A scheme offering motorhome owners free overnight stays in car parks across the north and north-east could be made permanent as a way of dealing with an abundance of the vehicles visiting the region.
Forestry and Land Scotland (FLS) developed the “stay the night” programme this summer when lockdown meant that the area was overwhelmed by tourists holidaying in Scotland while many official campsites were either closed or fully booked.
FLS is now considering maintaining the policy which it rolled out in 27 sites nationally, including 10 in the Highlands, one in Aberdeenshire, three in Moray and six in Argyll and Bute.
Motorhomes and campervans with their own toilet facilities were allowed to park overnight as part of a short-term national trial to help FLS figure out the practicalities of offering this service in the longer term.
The spaces were not pre-bookable and campers were asked not to return to the same site within 48 hours.
Visitors were able to stay for free between 6pm and 10am, and told to leave at least 12ft between themselves and their neighbour.
General camping and overnight car parking was not permitted.
The sites were promoted directly to potential customers through The Campervan and Motorhome Professional Association and associated websites.

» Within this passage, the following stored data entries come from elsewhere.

Calculated properties

| Compound | Symmetry | Case | expt. | Functional | Result |
|---|---|---|---|---|---|
| V7Ni6 | R-3m | - | - | PBEsol | density of states within about 0.4 eV of the Fermi level 1.225 states/eV per atom |
| orthorhombic Mg2PdO4 | Imma, orthorhombic | Be atom occupying a Mg lattice site (Be_Mg) (6-fold site), 1 in 16 | - | PBE0 | calculated widest gap near the Fermi level 3.251 eV; calculated gap between filled and empty levels 3.251 eV |
| VNi2Al | Fm-3m | - | - | LDA | density of states within about 0.4 eV of the Fermi level 1.079 states/eV per atom |
| Lu2Te3 | R-3 | (11-20) surface, 14.6 Å film | - | HSE06 | electron affinity 4.3 eV |
| β-trigermanium tetranitride | - | Fe atom occupying a Ge lattice site (Fe_Ge), 1 in 18 | - | HSE06 | calculated widest gap near the Fermi level 1.670 eV; calculated gap between filled and empty levels 0.889 eV; net spin moment of the cell 4 μB; largest spin moment on one atom 3.313 μB |
| Cs4Pd2TeSe3 | Pm | - | - | PBEsol | volume 33 Å³/atom |
| Ru4NiSi5 | C2/m | - | - | PET-OMat-S (machine-learned potential) | formation energy -0.5 eV/atom |
| triclinic Ta3WMo8 | P1, triclinic | vanadium atom occupying a Mo lattice site (site 1 of 8), 1 in 16 | - | rev-vdW-DF2 | density of states within about 0.4 eV of the Fermi level 0.524 states/eV per atom |
| tetragonal Ta4WCr | P4/mmm, tetragonal | neutral antisite W on the Cr sublattice (W_Cr), 24-atom cell | - | PBEsol | density of states within about 0.4 eV of the Fermi level 0.998 states/eV per atom |
| D022 VPd3 | I4/mmm | - | a = 3.847, c = 7.753 Å (D022) | PBEsol | lattice constant a 3.814 Å; lattice constant c 7.706 Å |
| orthorhombic RuRh3Al4 | Pmmm, orthorhombic | - | - | r²SCAN | density of states within about 0.4 eV of the Fermi level 0.179 states/eV per atom |
| AlB2As3 | I-4m2 | (100) surface, 3.5 Å film | - | rSCAN | ionization potential 4.9 eV |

The programme originally ran until August, but has been extended due to popular demand, and at the request of some local businesses.
FLS is juggling the potential move with the desire not to impact upon the profits of local campsites hoping to attract people to pay to stay the night.
A spokesman for FLS added: “We are aware that the camper van and motorhome sector is becoming increasingly important to Scottish tourism and there is market demand for informal stop-over locations, in addition to more formal campsite provision.
“In this exceptional year, camper van and motorhome demand was exceeding site provision across much of the country and we considered that this might help manage that issue.”
The participating sites have been chosen for the high level of motor home traffic affecting communities in their vicinity and a high demand for stop-off points.
FLS is evaluating the scheme, with 1,000 surveys returned so far.
The spokesman said: “We are only at the early stages of the evaluation process and are not likely to have completed this before early next year.
“The experience of this year’s trial will we’re sure be useful for all parties to discuss over the winter, to consider what might be an appropriate way ahead for 2021 and beyond.”